The Bank of England has held the base interest at its historic low of 0.5 per cent for the 33rd month running.
At its meeting today, the Bank’s Monetary Policy Committee also voted to keep the quantitative easing (QE) programme at £275bn.
It was widely expected the MPC would avoid making any changes to monetary policy while a key European Union summit on resolving the debt crisis is held today and tomorrow.
The Bank added £75 billion to its QE programme in October. The additional purchases are scheduled to run until February, making any changes unlikely before then.
Howard Archer, the chief British and European economist at IHS Global Insight, predicts the Bank will expand QE further after the second bout concludes.
“Latest data and survey evidence are likely to have largely reinforced the MPC’s concerns over the economy and fuelled their belief that more QE will be required,” Archer says.
“Despite the very real and growing risk that the UK economy is headed back toward recession and could well contract in the fourth quarter, the Bank of England had clearly indicated that it considered it best to hold fire on more QE at this stage.”

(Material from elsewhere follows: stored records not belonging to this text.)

Relaxed structures: amorphous Si71B24Al5 oxynitride with 63% N

A learned potential made each cell by melting and quenching, and DFT then relaxed it at 0 K.

A cell of the glass, with its volume free (Al2B10N36O22Si29), relaxed in r2SCAN+rVV10:
99
Lattice="10.3195 0 0 0 10.3195 0 0 0 10.3195" pbc="T T T"
O 7.071 0.978 0.044
N 5.61 8.117 0.039
O 3.134 8.876 0.213
N 10.221 0.905 0.339
Si 6.929 4.171 0.274
N 3.067 4.697 0.359
Si 4.661 9.52 0.357
N 5.538 3.086 0.498
Si 9.497 9.626 0.507
O 9.029 6.87 0.672
Si 0.042 4.094 0.759
N 0.773 5.753 0.848
B 0.064 7.053 0.905
B 2.225 5.742 0.951
N 0.496 8.469 0.99
N 8.544 3.828 1.065
N 5.874 5.387 1.074
Si 4.488 4.259 1.258
Si 5.638 7.013 1.264
Si 1.986 9.219 1.338
Al 6.95 0.518 1.735
N 2.282 0.609 1.676
O 2.798 6.747 1.686
Si 0.794 1.423 1.757
N 8.465 9.761 1.85
N 1.014 3.154 1.907
N 5.195 10.133 1.86
B 3.474 7.66 2.448
Si 3.733 0.182 2.621
Si 8.11 3.359 2.747
N 4.871 7.444 2.7
N 2.851 8.89 2.849
N 7.019 2.003 2.936
N 3.744 4.244 2.929
N 10.18 0.881 3.102
B 9.137 10.19 3.058
Si 1.999 3.749 3.186
O 7.395 4.708 3.283
O 9.429 3.356 3.683
O 1.375 5.162 3.7
O 8.071 7.216 3.689
N 4.155 1.298 3.812
Si 5.784 1.933 4.147
B 7.757 8.477 4.164
Si 10.276 2.107 4.322
N 8.545 9.664 4.277
Si 4.634 4.747 4.379
Si 7.404 5.86 4.375
Si 5.236 7.677 4.38
N 1.665 2.605 4.461
O 1.458 7.54 4.58
O 5.534 3.463 4.719
N 5.698 6.049 4.725
O 6.509 8.603 4.699
Si 2.905 1.525 4.985
Si 1.607 6 5.033
O 2.069 0.096 5.056
Si 2.348 8.801 5.12
N 4.019 8.407 5.235
Si 8.053 0.453 5.494
N 6.4 0.999 5.49
N 9.315 1.658 5.61
O 3.234 5.44 5.556
O 8.263 5.575 5.699
N 3.909 2.097 6.233
O 0.556 5.707 6.191
Si 9.402 6.117 6.731
Si 5.287 1.094 6.792
O 2.207 8.519 6.8
B 9.436 1.181 6.961
O 9.195 7.704 6.984
Si 3.846 8.558 6.971
N 8.574 0.048 7.088
B 3.933 3.013 7.344
Si 3.832 5.604 7.317
N 4.842 4.229 7.401
N 4.219 10.181 7.437
O 6.755 8.669 7.62
N 4.459 7.115 7.707
Si 8.347 8.886 7.81
O 10.085 1.836 7.914
B 6 3.603 8.044
O 9.161 5.204 8.05
N 5.896 2.123 8.088
O 2.477 5.16 8.115
N 3.163 2.641 8.49
Si 3.288 0.867 8.623
B 7.924 5.35 8.641
Al 6.009 7.505 8.651
O 1.738 0.544 8.885
N 7.032 4.226 8.868
Si 2.357 3.952 9.249
N 7.528 6.596 9.169
Si 0.559 1.659 9.277
N 8.799 8.789 9.478
N 0.805 3.352 9.666
N 4.441 0.648 9.84
Si 5.763 1.695 9.788
B 8.455 7.442 9.876

A cell of the glass, with its volume free (Al2B10N38O21Si30), relaxed in r2SCAN+rVV10:
101
Lattice="10.2179 0 0 0 10.2179 0 0 0 10.2179" pbc="T T T"
N 0.086 2.881 0.074
Si 8.669 3.144 0.445
N 8.069 4.777 0.716
Si 9.604 8.942 0.675
B 6.078 7.066 0.849
N 5.262 8.359 0.795
N 8.645 0.183 0.94
N 5.088 5.754 0.854
Si 4.044 2.065 1.315
O 9.1 7.481 1.258
N 2.369 1.738 1.383
B 1.442 5.626 1.36
Si 2.182 8.314 1.508
N 0.801 9.256 1.612
O 4.928 0.778 1.716
O 1.872 6.776 1.979
N 8.322 2.799 2.105
O 1.362 4.488 2.137
Si 4.807 9.418 2.062
N 3.839 3.53 2.252
Si 4.878 4.867 2.299
O 6.841 7.03 2.316
Si 8.391 1.15 2.407
Si 2.15 3.097 2.406
Si 7.833 4.393 2.444
O 3.277 8.986 2.481
Si 8.549 7.191 2.765
Si 0.2 9.566 3.139
N 9.829 0.939 3.234
N 6.233 4.215 3.203
N 8.787 5.581 3.392
O 7.173 0.871 3.537
N 5.607 9.193 3.524
O 4.431 6.219 3.687
N 9.235 8.471 3.669
Al 5.812 7.427 3.754
N 1.799 2.541 3.991
B 6.327 0.017 4.15
Si 0.634 1.384 4.463
Si 5.5 3.315 4.548
N 1.18 9.842 4.541
N 4.397 1.82 4.735
N 4.061 4.223 4.888
B 3.819 5.607 4.882
O 6.985 7.365 5.001
Si 3.058 2.872 5.088
Si 9.351 5.582 5.057
B 4.395 0.53 5.375
N 0.57 4.741 5.519
Si 9.897 8.764 5.463
N 10.13 7.061 5.568
N 5.875 0.164 5.671
B 1.931 9.674 5.821
N 0.1 1.852 5.991
N 6.462 3.058 5.955
N 3.041 6.217 6.015
N 8.667 9.874 6.002
N 8.002 5.164 6.123
N 3.255 10.179 6.123
Si 1.275 6.208 6.23
B 7.68 3.743 6.418
Si 6.98 6.539 6.394
O 2.361 3.007 6.54
Si 0.739 3.364 6.506
O 5.488 5.942 6.529
N 0.968 9.146 6.734
Si 7.175 9.498 6.714
Si 5.983 1.644 6.86
Si 8.976 1.215 6.959
O 8.53 2.92 7.08
Si 4.135 5.966 7.431
N 7.139 7.91 7.478
N 7.198 0.768 7.7
N 4.467 1.817 7.696
Si 3.462 0.371 7.84
O 1.251 6.53 7.82
O 0.483 4.018 7.948
Si 0.652 9.698 8.316
N 9.572 0.615 8.491
O 4.476 9.521 8.549
N 4.373 4.653 8.587
N 2.022 0.452 8.732
Si 4.018 3.045 8.825
N 4.34 6.884 8.859
B 7.208 7.994 8.946
O 9.051 5.992 9.002
Si 0.296 6.72 9.119
O 2.402 3.097 9.293
Si 8.059 0.579 9.427
N 0.064 8.42 9.372
Si 0.983 4.015 9.46
O 7.419 9.233 9.466
Si 4.227 8.351 9.644
B 4.61 5.673 9.653
O 7.695 2.172 9.771
N 7.017 6.884 9.895
B 8.035 5.882 9.973
Al 1.421 1.594 10.064
O 4.755 2.532 10.165
N 1.13 5.582 10.175
O 2.71 8.408 10.211

A cell of the glass, with its volume free (Al2B10N36O22Si29), relaxed in r2SCAN+rVV10:
99
Lattice="10.2233 0 0 0 10.2233 0 0 0 10.2233" pbc="T T T"
Al 4.46 5.577 0.23
Si 7.394 5.185 0.584
Si 5.1 8.569 0.622
B 0.694 6.953 0.66
O 3 4.974 0.893
N 8.588 9.438 0.921
O 1.974 7.27 0.98
B 2.438 3.812 1.196
N 0.989 3.439 1.258
Si 1.652 1.839 1.428
N 5.848 1.892 1.425
N 3.209 2.542 1.394
O 8.699 4.786 1.425
N 5.885 5.29 1.418
O 9.938 7.029 1.598
N 6.342 8.79 1.804
O 8.732 2.288 1.939
N 3.94 8.512 1.852
B 7.802 8.94 1.929
Si 9.692 3.659 1.995
Si 4.39 1.919 2.416
Si 2.449 8.016 2.361
Si 7.206 2.093 2.531
O 1.096 8.857 2.817
O 1.301 1.359 2.939
Si 10.006 7.86 2.995
Si 5.112 9.074 2.978
Si 6.142 5.011 3.092
N 8.401 8.454 3.236
N 4.429 0.377 3.288
N 6.929 3.521 3.515
O 7.246 6.12 3.485
O 7.072 0.854 3.629
O 10.049 3.986 3.561
N 2.842 7.117 3.788
N 3.964 2.639 3.955
B 1.726 6.258 4.098
O 0.405 6.717 4.063
N 4.832 5.251 4.219
Si 7.264 7.562 4.174
N 5.524 8.044 4.312
B 0.887 3.975 4.425
N 2.03 4.876 4.422
Si 1.097 1.379 4.546
O 9.908 0.592 4.697
Si 3.646 4.108 4.686
Si 4.311 6.833 4.682
Si 4.024 1.095 4.765
B 7.65 3.537 4.794
Si 7.036 1.025 5.271
N 2.453 0.693 5.376
O 7.926 2.373 5.44
N 1.027 2.909 5.371
O 8.058 4.663 5.45
N 7.837 7.385 5.773
B 9.467 10.109 5.767
N 5.349 1.14 5.896
O 2.884 8.524 5.999
N 7.994 10.056 6.067
N 3.737 3.585 6.481
Si 8.117 5.87 6.457
N 3.872 6.434 6.498
N 0.255 9.508 6.635
Si 2.002 9.775 6.585
B 2.767 7.372 6.693
Si 1.924 3.241 6.828
Si 7.466 8.637 6.897
Si 5.018 2.282 7.184
B 3.513 4.961 7.383
O 6.697 5.805 7.445
N 6.482 3.055 7.481
O 1.685 7.247 7.48
O 5.979 8.453 7.475
N 1.98 4.766 7.612
N 9.38 5.941 7.564
N 1.695 1.971 7.867
Al 5.203 6.951 7.925
B 9.783 9.435 7.915
Si 0.839 5.958 8.052
O 2.719 9.888 8.06
Si 6.116 4.471 8.296
N 8.576 8.537 8.3
N 4.542 5.119 8.56
N 9.786 0.233 8.822
N 4.408 1.799 8.775
Si 7.792 2.681 8.791
N 9.425 2.893 8.803
Si 2.788 1.096 8.878
Si 0.361 1.734 8.943
Si 8.963 6.918 8.978
N 7.211 1.104 9.328
N 7.064 4.039 9.615
N 0.299 6.579 9.573
Si 8.369 10.056 9.68
O 4.9 7.301 9.786
Si 5.625 1.212 9.993
O 7.718 6.567 9.953
O 4.939 9.95 10.026
N 1.586 1.089 10.152

A cell of the glass, with its volume free (Al2B10N38O21Si30), relaxed in r2SCAN+rVV10:
101
Lattice="10.6433 0 0 0 10.6433 0 0 0 10.6433" pbc="T T T"
Al 5.542 5.735 0.009
Si 9.447 2.584 0.096
O 2.392 7.061 0.143
Si 6.685 1.292 0.228
N 5.049 1.932 0.295
N 1.533 4.284 0.309
N 9.494 4.327 0.329
O 6.698 4.478 0.465
Si 9.56 7.482 0.738
B 1.759 10.169 0.781
Si 3.956 0.78 1.029
N 2.342 0.743 1.114
Si 8.086 4.89 1.123
Si 0.24 4.862 1.211
O 9.263 9.035 1.217
N 8.15 6.621 1.259
N 0.18 6.57 1.424
O 5.529 6.855 1.423
O 7.248 0.514 1.571
Si 1.65 7.403 1.64
O 1.593 9.037 1.623
O 9.288 2.16 1.708
Si 8.199 9.931 2.097
Si 6.825 7.138 2.351
O 4.6 0.728 2.592
N 8.329 4.247 2.732
B 8.835 2.883 2.804
O 0.539 4.392 2.782
N 7.232 8.71 2.877
N 1.988 6.726 3.237
B 4.477 1.816 3.325
N 8.91 10.373 3.619
Si 0.656 5.662 3.816
O 9.827 6.398 3.88
N 4.343 2.885 4
Si 8.476 5.446 3.981
N 6.99 6.289 3.959
N 8.912 2.223 4.078
O 4.373 8.059 4.111
N 4.42 5.47 4.171
B 9.442 0.899 4.266
Si 3.356 6.739 4.268
Si 7.818 9.279 4.388
B 4.62 4.102 4.618
Si 5.791 5.901 5.213
N 6.405 9.924 5.196
N 10.35 0.796 5.406
Si 5.184 8.694 5.406
N 8.803 4.659 5.454
N 0.8 4.916 5.474
Si 8.531 2.983 5.571
O 8.582 8.547 5.65
O 2.513 0.819 5.674
N 5.452 4.285 5.864
B 10.176 4.293 5.883
N 2.735 6.772 5.931
Si 1.098 0.08 5.965
N 1.228 9.061 6.034
N 7.204 2.258 6.246
Si 6.644 0.615 6.308
N 5.695 7.274 6.322
N 3.939 9.371 6.317
B 10.526 1.749 6.526
N 5.075 1.279 6.604
N 9.996 3.024 6.582
Si 3.719 0.359 6.679
Si 1.483 5.885 6.716
B 0.217 8.311 6.718
Si 2.673 8.297 6.652
Si 5.72 2.907 6.838
O 0.236 6.993 6.928
Si 8.394 9.066 7.196
N 7.835 0.016 7.391
O 0.738 1.029 7.423
O 10.034 9.058 7.585
Si 5.961 7.564 8.07
O 7.541 8.072 8.103
O 3.105 0.237 8.244
N 2.366 8.176 8.343
O 5.397 3.077 8.423
N 1.74 5.584 8.457
N 4.955 8.836 8.793
Si 8.078 0.446 9.08
Al 1.549 1.158 9.113
O 5.924 6.337 9.054
Si 3.242 9.419 9.178
N 2.653 2.769 9.376
Si 1.476 7.09 9.371
Si 10.567 9.348 9.415
Si 2.571 4.606 9.636
N 9.442 10.437 9.637
B 5.476 9.775 9.704
Si 4.439 3.062 9.758
N 10.511 7.705 9.836
N 6.579 10.589 9.802
N 1.523 9.993 9.91
N 7.992 1.992 9.962
N 0.32 2.161 10.085
N 4.141 4.676 10.176
B 1.408 2.993 10.363
O 4.278 10.051 10.581

A cell of the glass, with its volume free (Al2B10N36O22Si29), relaxed in r2SCAN+rVV10:
99
Lattice="10.3933 0 0 0 10.3933 0 0 0 10.3933" pbc="T T T"
O 6.872 4.104 0.011
Al 2.545 4.873 0.28
O 6.848 7.623 0.313
Si 7.474 2.753 0.676
N 1.388 3.451 0.789
Si 4.529 1.348 0.884
N 1.501 0.918 0.998
O 4.184 4.651 0.954
B 1.979 2.259 1.1
N 9.541 7.23 1.096
N 6.139 1.765 1.217
Si 10.188 3.98 1.161
Si 9.792 8.839 1.343
N 4.038 10.158 1.361
N 8.913 2.879 1.624
O 3.359 2.283 1.827
O 4.777 7.03 1.758
Si 6.327 7.426 1.868
N 2.318 5.967 1.969
Si 3.97 5.706 2.187
N 0.808 9.018 2.425
O 8.605 9.246 2.408
Si 1.088 0.291 2.579
N 10.247 4.906 2.568
Al 9.076 6.307 2.618
O 6.137 8.887 2.607
N 7.205 6.243 2.763
Si 4.731 9.651 2.82
N 9.886 0.878 2.861
Si 6.293 1.687 2.912
B 9.392 2.247 2.863
B 8.686 0.091 2.969
Si 1.206 5.696 3.178
N 6.619 3.298 3.276
N 4.911 0.909 3.508
Si 3.459 1.794 3.534
N 7.525 0.7 3.584
Si 6.346 5.014 3.679
O 0.159 7.03 3.713
B 0.811 8.298 3.691
N 2.225 0.69 3.802
N 4.623 5.291 3.797
O 3.78 8.855 3.842
N 9.369 2.919 4.143
O 3.451 3.022 4.537
O 1.989 5.218 4.549
Si 7.711 3.132 4.589
N 1.402 8.76 4.928
Si 2.841 9.738 4.88
B 7.169 0.56 5.024
Si 3.469 4.61 4.958
N 7.352 4.702 5.048
B 10.112 2.656 5.257
N 7.306 1.855 5.659
N 6.569 9.798 5.719
B 0.822 8.922 6.257
N 3.674 10.092 6.289
N 0.213 2.478 6.426
N 6.399 6.641 6.517
Si 7.002 8.301 6.47
Si 7.496 5.231 6.603
O 8.613 8.285 6.558
O 0.455 10.174 6.601
N 3.647 4.699 6.686
O 9.063 5.752 6.753
Si 5.229 10.197 6.817
Si 10.305 1.124 7.345
Si 9.545 7.188 7.345
N 0.722 7.851 7.274
Si 7.28 2.02 7.358
N 5.754 1.185 7.747
N 7.176 3.835 7.67
B 3.02 5.612 7.681
Si 5.118 6.942 7.707
N 8.64 0.881 7.787
N 3.352 7.045 7.817
N 5.917 8.583 7.862
B 3.653 3.967 8.072
Si 1.908 7.798 8.557
B 4.816 1.792 8.663
N 4.73 3.247 8.744
O 0.752 1.221 8.758
N 2.674 4.738 8.772
O 5.594 5.832 8.831
O 9.064 7.098 8.889
Si 6.096 4.274 8.977
Si 8.477 0.385 9.453
N 2.108 9.294 9.494
O 1.166 6.752 9.629
Si 6.238 8.655 9.617
N 4.066 1.028 9.651
O 8.064 1.903 9.844
O 7.123 9.963 9.785
Si 0.945 0.147 9.945
O 4.641 8.57 9.861
Si 9.975 6.478 10.083
Si 3.622 9.773 10.144
O 9.756 4.877 10.245
N 9.768 9.91 10.309

A cell of the glass, with its volume free (Al2B10N36O22Si29), relaxed in r2SCAN+rVV10:
99
Lattice="10.4666 0 0 0 10.4666 0 0 0 10.4666" pbc="T T T"
Si 5.622 6.39 0.567
Si 7.75 0.493 0.669
B 8.413 6.57 0.707
B 2.751 1.729 0.898
N 7.164 9.326 0.918
N 9.402 0.719 0.975
B 5.315 1.77 1.125
Si 10.31 4.592 1.08
O 7.184 6.076 1.102
N 2.02 6.77 1.216
N 9.696 6.201 1.26
O 0.386 9.06 1.338
O 8.936 3.67 1.546
N 1.704 0.936 1.639
Si 0.45 7.466 1.596
N 6.457 1.09 1.674
N 3.979 1.57 1.697
Si 0.197 0.113 1.91
O 0.911 3.927 2.099
N 4.806 6.369 2.096
Si 6.289 9.941 2.269
Si 3.14 6.588 2.524
O 4.902 9.285 2.694
Si 2.811 1.212 2.977
Si 8.608 3.533 3.138
O 0.213 7.477 3.227
B 0.866 3.347 3.349
Al 5.606 5.216 3.363
N 9.992 0.168 3.531
O 7.551 4.834 3.535
N 2.826 7.925 3.649
O 7.239 9.941 3.578
N 2.112 2.605 3.706
O 4.761 3.7 3.664
N 2.7 5.401 3.683
Si 4.001 9.102 4.039
N 10.111 3.594 4.116
Si 3.219 3.822 4.141
Si 8.373 0.468 4.169
N 8.092 2.175 4.243
N 3.12 0.098 4.252
Si 1.245 7.904 4.376
B 10.202 9.976 4.805
N 5.901 6.06 4.962
Si 7.535 5.726 5.108
N 1.012 9.395 5.159
Si 2.301 5.728 5.346
B 2.149 10.314 5.349
Si 9.073 3.075 5.441
N 4.927 8.635 5.469
N 0.88 6.624 5.576
N 8.486 7.089 5.58
N 8.922 10.024 5.569
N 2.64 4.161 5.754
O 5.959 0.269 6.008
N 8.108 4.412 6.006
Si 4.945 6.976 5.988
O 3.38 6.643 6.102
O 4.045 2.181 6.316
B 5.857 9.379 6.258
Si 9.918 6.692 6.478
Si 8.338 8.662 6.5
O 2.363 0.312 6.593
Si 5.136 1.233 7.014
O 9.517 2.798 7.007
Si 3.082 3.274 7.062
N 6.763 8.733 7.298
N 9.713 8.177 7.507
Si 8.717 4.202 7.599
O 6.214 2.155 7.74
N 5.308 6.714 7.658
B 3.019 10.239 7.708
O 1.719 2.935 7.9
N 9.557 5.672 7.877
O 4.281 0.255 8.025
N 4.065 4.03 8.206
B 6.047 7.722 8.327
O 2.431 9.28 8.409
Si 4.276 5.684 8.58
Al 0.734 9.017 8.566
O 10.4 0.016 8.921
O 7.764 3.822 8.867
O 2.82 6.341 8.88
Si 9.552 7.095 8.925
Si 6.871 2.452 9.18
Si 1.362 3.241 9.459
N 7.912 1.193 9.58
N 0.576 7.483 9.591
Si 9.642 1.101 9.776
O 10.435 2.491 9.757
N 5.977 7.729 9.809
Si 4.276 3.562 9.866
Si 1.687 6.303 10.034
N 0.859 4.758 10.099
N 4.85 5.207 10.132
N 8.41 7.564 10.084
N 5.557 2.538 10.34
N 2.776 2.722 10.316
B 7.179 8.312 10.377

Official figures published yesterday showed that the UK’s industrial production fell 0.7% month-on-month in October. Recent purchasing managers’ indices and surveys by the Confederation of British Industry also suggested continued weakness in the country’s manufacturing sector.
Furthermore, the British Retail Consortium said retail sales were very poor in November, adding to concerns on the UK’s recovery.
Earlier this week, the British Chambers of Commerce called on the Bank to increase its QE programme by a further £50 billion to £325 billion, arguing that this is needed to boost confidence and support growth.